The Newspaper of the San Francisco Bay Chapter




Sunrise at Yosemite © Dennis Sheridan

 

 

 

Sierra Club Yodeler
ISSN 8750-5681
Published bi-monthly by the
San Francisco Bay Chapter
Sierra Club

Report clears Park Service on Drakes Estero

The Office of the Inspector General for the U.S. Department of the Interior has issued a report refuting significant allegations against the National Park Service on its handling of a controversy regarding a commercial oyster company.

The report finds that the Park Service operated fairly and appropriately toward the private Drake's Bay Oyster Company, which currently cultivates oysters in Drakes Estero within Point Reyes National Seashore.

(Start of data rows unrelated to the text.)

Calculated properties

Ir (Fm-3m), freestanding 2.32 nm (110) film, d = 17 ML, current parallel to [1-10], T = 300 K / PBEsol + non-self-consistent spin-orbit coupling on rescaled r2SCAN geometries (remark: not checked against measurements) / ballistic-limit G/W (chemical potential shift Δμ = -0.2 eV) 39.1 G₀/nm / ballistic-limit G/W (chemical potential shift Δμ = -0.1 eV) 39.8 G₀/nm / ballistic-limit G/W (chemical potential shift Δμ = +0.1 eV) 41.9 G₀/nm / ballistic-limit G/W (chemical potential shift Δμ = +0.2 eV) 42.1 G₀/nm
CoSi2 (Fm-3m), freestanding 0.61 nm (111) film, 6 atomic layers thick, terminated on each side by Si 0.77 Å above the next Co plane before relaxation, current in the [1-21] direction at 300 K / RPBE on rescaled r2SCAN geometries (remark: not checked against measurements) / ballistic Landauer conductance per width 8.09 G₀/nm / ballistic Landauer conductance per cross-sectional area G/A 1.01 ×10¹⁵ S/m² / Sharvin conductance per unit area relative to the bulk value 1.26 / conductivity normalised by its bulk value at the same constant τ 1.06
Mo (Im-3m), freestanding 2.23 nm (110) film, d = 10 ML, current parallel to [001], T = 300 K / PBEsol + non-self-consistent spin-orbit coupling on rescaled r2SCAN geometries (remark: not checked against measurements) / ballistic-limit G/W (chemical potential shift Δμ = -0.2 eV) 37.6 G₀/nm / ballistic-limit G/W (chemical potential shift Δμ = -0.1 eV) 37.5 G₀/nm / ballistic-limit G/W (chemical potential shift Δμ = +0.1 eV) 38.8 G₀/nm / ballistic-limit G/W (chemical potential shift Δμ = +0.2 eV) 41.7 G₀/nm
MoP (P-6m2), freestanding 1.13 nm (11-20) film, d = 7 ML, current parallel to [1-100], T = 300 K / r2SCAN (remark: not checked against measurements; magnetic here, unlike the bulk, perhaps spuriously; functionals differ widely on its moments) / ballistic Landauer conductance per width 4.35 G₀/nm / ballistic Landauer conductance per cross-sectional area G/A 0.298 ×10¹⁵ S/m² / Sharvin conductance per unit area relative to the bulk value 0.502 / conductivity normalised by its bulk value at the same constant τ 0.283 / percentage of ballistic conductance carried by majority-spin electrons 50 %
NiSi2 (Fm-3m), freestanding 1.24 nm (111) film, 12 atomic planes, both sides ending in Si 0.78 Å above the adjacent Ni plane as cut, ordered O overlayer adsorbed on the upper side at 8 atoms nm⁻², current in the [1-21] direction at 300 K / RPBE on rescaled r2SCAN geometries (remark: not checked against measurements) / ballistic Landauer conductance per width 7.53 G₀/nm / ballistic Landauer conductance per cross-sectional area G/A 0.461 ×10¹⁵ S/m² / Sharvin conductance per unit area relative to the bulk value 0.744 / conductivity normalised by its bulk value at the same constant τ 0.563 / ballistic conductance relative to the clean film along the same crystal direction 0.836
RuAl (Pm-3m), freestanding 0.63 nm (110) film, d = 3 ML, current parallel to [001], T = 300 K / r2SCAN (remark: not checked against measurements) / ballistic-limit G/W (chemical potential shift Δμ = -0.2 eV) 8.88 G₀/nm / ballistic-limit G/W (chemical potential shift Δμ = -0.1 eV) 8.09 G₀/nm / ballistic-limit G/W (chemical potential shift Δμ = +0.1 eV) 8.94 G₀/nm / ballistic-limit G/W (chemical potential shift Δμ = +0.2 eV) 7.39 G₀/nm
NiAl (Pm-3m), freestanding 3 nm (100) film, 21 atomic layers, Al-terminated on both sides, T = 300 K, transport along [011] / r2SCAN (remark: not checked against measurements) / ballistic Landauer conductance per width 38.5 G₀/nm / ballistic Landauer conductance per cross-sectional area G/A 0.993 ×10¹⁵ S/m² / Sharvin conductance per unit area relative to the bulk value 0.966 / conductivity normalised by its bulk value at the same constant τ 0.969
Al (Fm-3m), freestanding 0.69 nm (111) film, slab of 3 atomic layers, ordered O adlayer (7.3 atoms/nm²) on the top surface, 300 K, transport along [1-21] / RPBE on rescaled r2SCAN geometries (remark: not checked against measurements) / ballistic-limit G/W (chemical potential shift Δμ = -0.2 eV) 6.90 G₀/nm / ballistic-limit G/W (chemical potential shift Δμ = -0.1 eV) 6.75 G₀/nm / ballistic-limit G/W (chemical potential shift Δμ = +0.1 eV) 5.62 G₀/nm / ballistic-limit G/W (chemical potential shift Δμ = +0.2 eV) 5.12 G₀/nm
Al3Sc (Pm-3m), free-standing 2.36 nm thick (111) film, 10 atomic layers, 300 K, current along [10-1] / RPBE on rescaled r2SCAN geometries (remark: not checked against measurements) / ballistic Landauer conductance per width 12.2 G₀/nm / ballistic Landauer conductance per cross-sectional area G/A 0.397 ×10¹⁵ S/m² / Sharvin conductance per unit area relative to the bulk value 0.707 / conductivity normalised by its bulk value at the same constant τ 0.446
WSi2 (I4/mmm), freestanding 2.27 nm (110) film, d = 10 ML, current parallel to [1-10], T = 300 K / RPBE on rescaled r2SCAN geometries (remark: not checked against measurements) / ballistic-limit G/W (chemical potential shift Δμ = -0.2 eV) 9.41 G₀/nm / ballistic-limit G/W (chemical potential shift Δμ = -0.1 eV) 7.94 G₀/nm / ballistic-limit G/W (chemical potential shift Δμ = +0.1 eV) 9.93 G₀/nm / ballistic-limit G/W (chemical potential shift Δμ = +0.2 eV) 9.65 G₀/nm
Ru (P6_3/mmc), freestanding 2.99 nm (0001) film, slab of 14 atomic layers, ordered O adlayer (7.9 atoms/nm²) on the top surface, 300 K, transport along [1-100] / RPBE on rescaled r2SCAN geometries (remark: not checked against measurements; a slightly lower magnetic state may exist) / ballistic-limit G/W (chemical potential shift Δμ = -0.2 eV) 50.4 G₀/nm / ballistic-limit G/W (chemical potential shift Δμ = -0.1 eV) 50.1 G₀/nm / ballistic-limit G/W (chemical potential shift Δμ = +0.1 eV) 51.7 G₀/nm / ballistic-limit G/W (chemical potential shift Δμ = +0.2 eV) 52.3 G₀/nm
Ta (Im-3m), freestanding 0.23 nm (110) film, thickness 1 ML, temperature 300 K, current direction [001] / RPBE on rescaled r2SCAN geometries (remark: not checked against measurements) / ballistic-limit G/W (chemical potential shift Δμ = -0.2 eV) 8.34 G₀/nm / ballistic-limit G/W (chemical potential shift Δμ = -0.1 eV) 8.10 G₀/nm / ballistic-limit G/W (chemical potential shift Δμ = +0.1 eV) 8.06 G₀/nm / ballistic-limit G/W (chemical potential shift Δμ = +0.2 eV) 7.97 G₀/nm
TiSi2 (Fddd), free-standing 0.64 nm thick (001) film, with a the shortest axis and c the longest, 3 atomic layers, with 5.1 Cl atoms/nm² adsorbed in an ordered layer on the top face, 300 K, current along [100] / r2SCAN (remark: not checked against measurements) / ballistic Landauer conductance per width 4.45 G₀/nm / ballistic Landauer conductance per cross-sectional area G/A 0.539 ×10¹⁵ S/m² / Sharvin conductance per unit area relative to the bulk value 0.806 / conductivity normalised by its bulk value at the same constant τ 0.369 / ballistic conductance relative to the clean film along the same crystal direction 0.877
MoSi2 (I4/mmm), freestanding 0.78 nm (001) film, 6 atomic planes, both sides ending in Si 1.29 Å above the adjacent Mo plane as cut, ordered N overlayer adsorbed on the upper side at 9.7 atoms nm⁻², current in the [110] direction at 300 K / r2SCAN (remark: not checked against measurements) / ballistic-limit G/W (chemical potential shift Δμ = -0.2 eV) 4.34 G₀/nm / ballistic-limit G/W (chemical potential shift Δμ = -0.1 eV) 4.94 G₀/nm / ballistic-limit G/W (chemical potential shift Δμ = +0.1 eV) 6.72 G₀/nm / ballistic-limit G/W (chemical potential shift Δμ = +0.2 eV) 6.45 G₀/nm
Cu (Fm-3m), freestanding 2.27 nm (111) film, d = 11 ML, current parallel to [1-21], T = 300 K / r2SCAN (remark: not checked against measurements) / ballistic Landauer conductance per width 32.2 G₀/nm / ballistic Landauer conductance per cross-sectional area G/A 1.10 ×10¹⁵ S/m² / Sharvin conductance per unit area relative to the bulk value 0.975 / conductivity normalised by its bulk value at the same constant τ 0.945
RhAl (Pm-3m), freestanding 1.05 nm (110) film, d = 5 ML, current parallel to [1-10], T = 300 K / RPBE on rescaled r2SCAN geometries (remark: not checked against measurements) / ballistic-limit G/W (chemical potential shift Δμ = -0.2 eV) 6.04 G₀/nm / ballistic-limit G/W (chemical potential shift Δμ = -0.1 eV) 5.63 G₀/nm / ballistic-limit G/W (chemical potential shift Δμ = +0.1 eV) 5.36 G₀/nm / ballistic-limit G/W (chemical potential shift Δμ = +0.2 eV) 6.52 G₀/nm
Nb (Im-3m), freestanding 0.5 nm (100) film, d = 3 ML, current parallel to [001], T = 300 K / PBEsol on rescaled r2SCAN geometries (remark: not checked against measurements) / ballistic-limit G/W (chemical potential shift Δμ = -0.2 eV) 8.68 G₀/nm / ballistic-limit G/W (chemical potential shift Δμ = -0.1 eV) 8.32 G₀/nm / ballistic-limit G/W (chemical potential shift Δμ = +0.1 eV) 5.26 G₀/nm / ballistic-limit G/W (chemical potential shift Δμ = +0.2 eV) 4.16 G₀/nm
NiSi (Pnma), freestanding 1.17 nm (010) film, slab of 7 atomic layers, ordered N adlayer (3.5 atoms/nm²) on the top surface, 300 K, transport along [100] / PBEsol on rescaled r2SCAN geometries (remark: not checked against measurements) / ballistic Landauer conductance per width 6.79 G₀/nm / ballistic Landauer conductance per cross-sectional area G/A 0.451 ×10¹⁵ S/m² / Sharvin conductance per unit area relative to the bulk value 0.690 / conductivity normalised by its bulk value at the same constant τ 0.440 / ballistic conductance relative to the clean film along the same crystal direction 0.752
TiN (Fm-3m), freestanding 2.96 nm (100) film, d = 14 ML, current parallel to [001], T = 300 K / PBEsol on rescaled r2SCAN geometries (remark: not checked against measurements) / ballistic Landauer conductance per width 41.9 G₀/nm / ballistic Landauer conductance per cross-sectional area G/A 1.10 ×10¹⁵ S/m² / Sharvin conductance per unit area relative to the bulk value 0.974 / conductivity normalised by its bulk value at the same constant τ 0.916
TaN (P-6m2), freestanding 0.76 nm (10-10) film, 6-atomic-layer slab, asymmetrically terminated, topmost layer Ta, 300 K, J ∥ [0001] / r2SCAN (remark: not checked against measurements) / ballistic-limit G/W (chemical potential shift Δμ = -0.2 eV) 3.25 G₀/nm / ballistic-limit G/W (chemical potential shift Δμ = -0.1 eV) 3.69 G₀/nm / ballistic-limit G/W (chemical potential shift Δμ = +0.1 eV) 4.58 G₀/nm / ballistic-limit G/W (chemical potential shift Δμ = +0.2 eV) 4.97 G₀/nm
IrAl (Pm-3m), free-standing 0.42 nm thick (110) film, 2 atomic layers, 300 K, current along [1-10] / PBEsol + non-self-consistent spin-orbit coupling on rescaled r2SCAN geometries (remark: not checked against measurements) / ballistic-limit G/W (chemical potential shift Δμ = -0.2 eV) 4.80 G₀/nm / ballistic-limit G/W (chemical potential shift Δμ = -0.1 eV) 6.01 G₀/nm / ballistic-limit G/W (chemical potential shift Δμ = +0.1 eV) 5.81 G₀/nm / ballistic-limit G/W (chemical potential shift Δμ = +0.2 eV) 5.64 G₀/nm
Rh (Fm-3m), freestanding 1.32 nm (111) film, d = 6 ML, current parallel to [10-1], T = 300 K / PBEsol on rescaled r2SCAN geometries (remark: not checked against measurements; functionals differ widely on its moments) / ballistic-limit G/W (chemical potential shift Δμ = -0.2 eV) 34.6 G₀/nm / ballistic-limit G/W (chemical potential shift Δμ = -0.1 eV) 34.0 G₀/nm / ballistic-limit G/W (chemical potential shift Δμ = +0.1 eV) 30.8 G₀/nm / ballistic-limit G/W (chemical potential shift Δμ = +0.2 eV) 30.7 G₀/nm
Al3Ti (I4/mmm), freestanding 1.14 nm (112) film, D022 structure, 5 atomic layers, 300 K, current along [1-10] / PBEsol on rescaled r2SCAN geometries (remark: not checked against measurements; functionals differ widely on its moments) / ballistic Landauer conductance per width 5.44 G₀/nm / ballistic Landauer conductance per cross-sectional area G/A 0.369 ×10¹⁵ S/m² / Sharvin conductance per unit area relative to the bulk value 0.754 / conductivity normalised by its bulk value at the same constant τ 0.430
PtAl (P213), free-standing 1.46 nm thick (100) film, 12 atomic layers, both faces Al/Pt-terminated and cut 0.92 Å above the next Al/Pt layer, 300 K, current along the more conductive in-plane <100> axis / r2SCAN (remark: not checked against measurements) / ballistic-limit G/W (chemical potential shift Δμ = -0.2 eV) 4.88 G₀/nm / ballistic-limit G/W (chemical potential shift Δμ = -0.1 eV) 5.36 G₀/nm / ballistic-limit G/W (chemical potential shift Δμ = +0.1 eV) 5.33 G₀/nm / ballistic-limit G/W (chemical potential shift Δμ = +0.2 eV) 6.13 G₀/nm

The Estero is a congressionally designated wilderness area, and the company's rights to operate there expire in 2012, when the law stipulates that it be removed to return this wildlife sanctuary to natural, wild conditions, free from commercial and motorized uses.

The independent report concludes that the oyster company delayed signing a permit to operate legally in the park in ways that would have been compliant with environmental rules, and that the company had been operating without a permit since it bought the operation in 2005.

In spite of the report's conclusion that vindicated the Park Service from the major charges that the park was discriminating against the oyster company and thus the park's ranchers, the oyster company hired a high-powered public-relations firm (Singer and Associates) that produced statements to the contrary. Sam Singer, who was condemned by Amazon Watch for designing Chevron's campaign to attack the reputations of Amazon rainforest activists who won the Goldman Award for environmental heroism, served as the spokesperson for the Drake's Bay Oyster Company during the release of the report.

The report also found that Point Reyes Superintendent Don Neubacher treated the oyster company fairly. Beyond the report, nine local ranchers recently submitted letters to the Park Service, and the presidents of the Marin Community Foundation and the Gordon and Betty Moore Foundation wrote letters to Sen. Dianne Feinstein, all in support of Neubacher's management of the Seashore. In fact, the Park Service has contributed more than $2.5 million to ranchers for repairs, improving infrastructure, and range management.

The report also makes clear that regardless of what science may or may not say about current impacts from the oyster operation on the Estero, the oyster company must be removed when the company's rights to operate expire in 2012 so that Drakes Estero can be managed in accordance with wilderness law. Through designating Drakes Estero as a wilderness area in 1976, Congress explicitly required the elimination of commercial enterprise from the Estero wilderness in 2012.

Drakes Estero in Point Reyes National Seashore is the only wilderness estuary on the West Coast. The landmark Point Reyes Wilderness Act that designated thousands of acres as wilderness, including Drakes Estero, while preserving agriculture in a separate pastoral zone, was widely supported by the public. Prior to buying Johnson's Oyster Company three years ago, the Drakes Bay Oyster Company was notified of the mandate to withdraw from the Estero in 2012.

As Amy Meyer, author of the 2006 book New Guardians for the Golden Gate, How America Got a Great National Park about the creation of the Golden Gate National Recreation Area and Point Reyes National Seashore, notes, "If the company were truly conservation-minded, it would halt its efforts to subvert the long-standing environmental protections that we have fought so hard to achieve during the past 50 years."